We extend the multiphase flowing material balance (FMB) method proposed by Thompson & Ruddick (2020) to multi-well problems, i.e., multiple wells draining one reservoir volume. As in the original method, analysis of well groups for the total pore volume drained and initial in-place volumes relies only on commonly available production data as well as black oil PVT data.
Estimation of original hydrocarbons in place is a fundamental responsibility of a practicing reservoir engineer and is essential for constraining production forecasts and reserves estimates within physically reasonable bounds. In traditional reservoir engineering, most non-empirical reserves estimation techniques are based on single-phase pseudo-steady-state flow theory. Many researchers have extended these single-phase techniques to multiphase flow through the introduction of pseudo-pressure and pseudo-time transformations. For multiphase flow, definition of these transformations is not unique, and different researchers have proposed alternative methods of computing pseudo-functions with varying degrees of success. A major difficulty with the pseudo-function approach is that a relative permeability-saturation model must be selected for the system of interest; in our experience, system relative permeability curves are seldom known.
Most modern wells drilled and completed in tight unconventional reservoirs communicate, or interfere, with other offset wells, however, few methods exist to deal with the combination of multiphase flow and multiple well problems. Our proposed method addresses both these issues. We illustrate the method by applying it to both synthetically generated data and actual field data form the Permian basin.

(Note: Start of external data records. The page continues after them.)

## LiZnAlS₃ (Cmc2₁, No. 36)
r2SCAN+rVV10 results
modulus of rigidity (G): 25 GPa
Young modulus: 66 GPa

## TaW₄Pb (P4/nmm, No. 129)
r2SCAN meta-GGA results
net magnetization: 0.0 μ_B/atom

## SbTe₃ (Cmcm, No. 63)
r2SCAN+D4 results
net magnetization: 0.0 μ_B/atom

## Hf₂₉TiO₃₂N₁₈ (Cm, No. 8)
r2SCAN meta-GGA results
B0: 197 GPa

## BiSb₃Te₃ (R-3m, No. 166)
r2SCAN+rVV10 results
B0: 34 GPa

## K2W7N12 (P-31m)
r2SCAN meta-GGA results
B0: 176 GPa

## LiBiO₃ (lithium bismuthate) (Pnna, No. 52)
r2SCAN+rVV10 results
E_f: -1.4 eV per atom

## TlYCdS₃ (Cmcm, No. 63)
r2SCAN meta-GGA results
modulus of rigidity (G): 13 GPa
Young modulus: 35 GPa

## Hf₃Zr₃O₁₀Se₂ (Pc, No. 7)
r2SCAN+rVV10 results
B0: 185 GPa

## Cs2Al4Sb3Te2I (P-4m2)
r2SCAN+rVV10 results
net magnetization: 0.0 μ_B/atom

## Ga₆As₄O₁₅ (P6₃mc, No. 186)
r2SCAN meta-GGA results
E_f: -1.7 eV per atom

## (102) SrSiAs₂ surface (I-42d, No. 122)
r2SCAN+rVV10 results
surface formation energy: 0.8 J/m^2

## (001) Ni₈In₃GaN₂ surface (P2₁/m, No. 11), spin-unpolarized
r2SCAN meta-GGA results
vacuum work function: 4.5 eV

## CsLaMgTe3 (Cmcm)
r2SCAN meta-GGA results
net magnetization: 0.0 μ_B/atom

## NbW₂Se₂S₃Cl (Pm, No. 6)
r2SCAN+rVV10 results
ρ: 7.12 g/cm3
energy relative to the most stable decomposition products: 26 meV/atom
E_coh: 5.38 eV per atom

## CaMg₂PN (Imma, No. 74)
r2SCAN meta-GGA results
E_f: -1.0 eV per atom

## Ta₂Se (P4/nmm, No. 129)
r2SCAN+D4 results
ρ: 12.79 g/cm3
N(EF): 0.64 per eV per atom

## AcScGe (I4/mmm, No. 139)
r2SCAN meta-GGA results
ρ: 6.85 g/cm3
E_coh: 4.55 eV per atom

## CsRb₂Br₂Cl (I4/mmm, No. 139)
r2SCAN+rVV10 results
ρ: 3.40 g/cm3
energy relative to the most stable decomposition products: 25 meV/atom
E_coh: 3.20 eV per atom

## W₄Sb(N₂)(N₃)₂₃ (P1, No. 1)
HSE06+D3 results
calculated energy gap: 1.3 eV

## TmTa₂Pt₁₅Sn₂ (P4/mmm, No. 123)
r2SCAN meta-GGA results
B0: 233 GPa

## monoclinic FeAsO4 (P21/c)
HSE06 hybrid DFT results
calculated energy gap: 4.1 eV

## ZnBeGe₂N₄ (Pmn2₁, No. 31)
HSE06 hybrid DFT results
assured electron DOS mass mde calculated with the HSE06 hybrid functional: 0.28 mₑ
HSE06 minimum same-k energy spacing from the lowest conduction band to the next near the conduction band minimum (up to 5 eV): 1.55 eV

## AuP₅O₁₃ (Cc, No. 9)
HSE06 hybrid DFT results
calculated energy gap: 3.0 eV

Flowing material balance (FMB) techniques can be used to estimate a well’s contacted pore volume from production and PVT data. Accurate determination of this volume is crucial for the planning and optimization of production from oil and gas reservoirs. In complex reservoirs, such as those with multiple wells producing in close proximity to each other, it can be challenging to accurately estimate this due to well interference.
In this paper, we aim to extend the multiphase flowing material balance method developed by Thompson & Ruddick (2022) to account for well interference and adjust the drainage volume as operating conditions change. Our motivation stems from the observation that many wells appear to share drainage volume with their neighbors, and their production performance can be influenced by each other.